Monday, April 16, 2012

A few months ago, Vicki Browne, the teen librarian with the Ann Arbor District Library, wrote to ask whether I might participate in the "It's All Write!" Short Story Contest, a project her library has, together with the Ann Arbor Book Festival, sponsored for the last 20 years.  According to the web site, more than 1,500 entries from young writers all around the world have been received for the contest over the years.  This year, 350 stories arrived.  

Winners of "It's All Write!" are compensated handsomely—with cash rewards, with publication in a booklet, and with an awards program that will be held, this year, on May 12th.  But perhaps most importantly of all, the winners know that they have been carefully read by judges who have invested their own lives in stories and words.  This year I join a remarkable slate of individuals in the judging process, and I am honored.  It is my hope that those young writers who read this blog will pay close attention to this program and start thinking about possibilities for next year's contest. 


Natalie Bakopoulos
     The Green Shore, Natalie’s debut novel is set in Athens and Paris, against the backdrop of the Greek military dictatorship and  centered around four memorable characters.  She received her MFA in Fiction from the University of Michigan.  She was also recognized as a 2010 PEN/O. Henry Award-winning author.

Judith Ortiz Cofer
     Critically acclaimed and widely published poet, novelist, and essayist Judith Ortiz Cofer’s  latest book, If I Could Fly, tells the story of 15 year old Doris, who learns that ‘she might have to fly far distances before she finds out where she belongs.  Judith writes extensively about the experience of being Puerto Rican and her identity as a woman and writer in the U.S.  Currently she is teaching literature and creative writing at the University of Georgia.

EXERCISES:
A – Do these statements agree with the blog post on the short story contest? For each one, reply yes or no and quote the words of the post that decide it.
(i) The contest has had one sponsor only, the library.
(ii) This year's awards program takes place in May.
(iii) The Green Shore is the first novel by Natalie Bakopoulos.
B – Using the blog post on the short story contest, answer these questions briefly.
(i) How many stories arrived this year?
(ii) From which university did Natalie Bakopoulos receive her MFA in Fiction?
(iii) How old is Doris in If I Could Fly?

EXTRACTED RECORDS:
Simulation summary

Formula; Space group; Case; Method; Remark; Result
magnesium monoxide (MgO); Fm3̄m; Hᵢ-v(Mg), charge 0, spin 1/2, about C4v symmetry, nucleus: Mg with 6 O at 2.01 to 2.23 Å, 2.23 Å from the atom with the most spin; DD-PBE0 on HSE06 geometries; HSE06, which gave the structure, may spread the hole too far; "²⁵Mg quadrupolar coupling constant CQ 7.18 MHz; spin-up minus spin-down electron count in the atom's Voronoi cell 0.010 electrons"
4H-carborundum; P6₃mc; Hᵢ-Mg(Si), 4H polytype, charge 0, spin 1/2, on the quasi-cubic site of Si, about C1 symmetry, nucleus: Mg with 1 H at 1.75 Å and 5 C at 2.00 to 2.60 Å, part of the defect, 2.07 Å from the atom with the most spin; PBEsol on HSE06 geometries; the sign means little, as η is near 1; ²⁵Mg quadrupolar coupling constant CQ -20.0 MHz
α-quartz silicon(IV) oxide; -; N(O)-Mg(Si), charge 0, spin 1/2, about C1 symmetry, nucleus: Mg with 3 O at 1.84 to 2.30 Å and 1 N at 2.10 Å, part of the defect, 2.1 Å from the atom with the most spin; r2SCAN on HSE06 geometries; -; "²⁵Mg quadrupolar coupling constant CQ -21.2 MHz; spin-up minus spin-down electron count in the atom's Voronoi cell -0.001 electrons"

EXPECTED RESULTS:
A –
(i) No: "together with the Ann Arbor Book Festival"
(ii) Yes: "an awards program that will be held, this year, on May 12th"
(iii) Yes: "The Green Shore, Natalie’s debut novel"

B –
(i) 350
(ii) The University of Michigan
(iii) 15 years old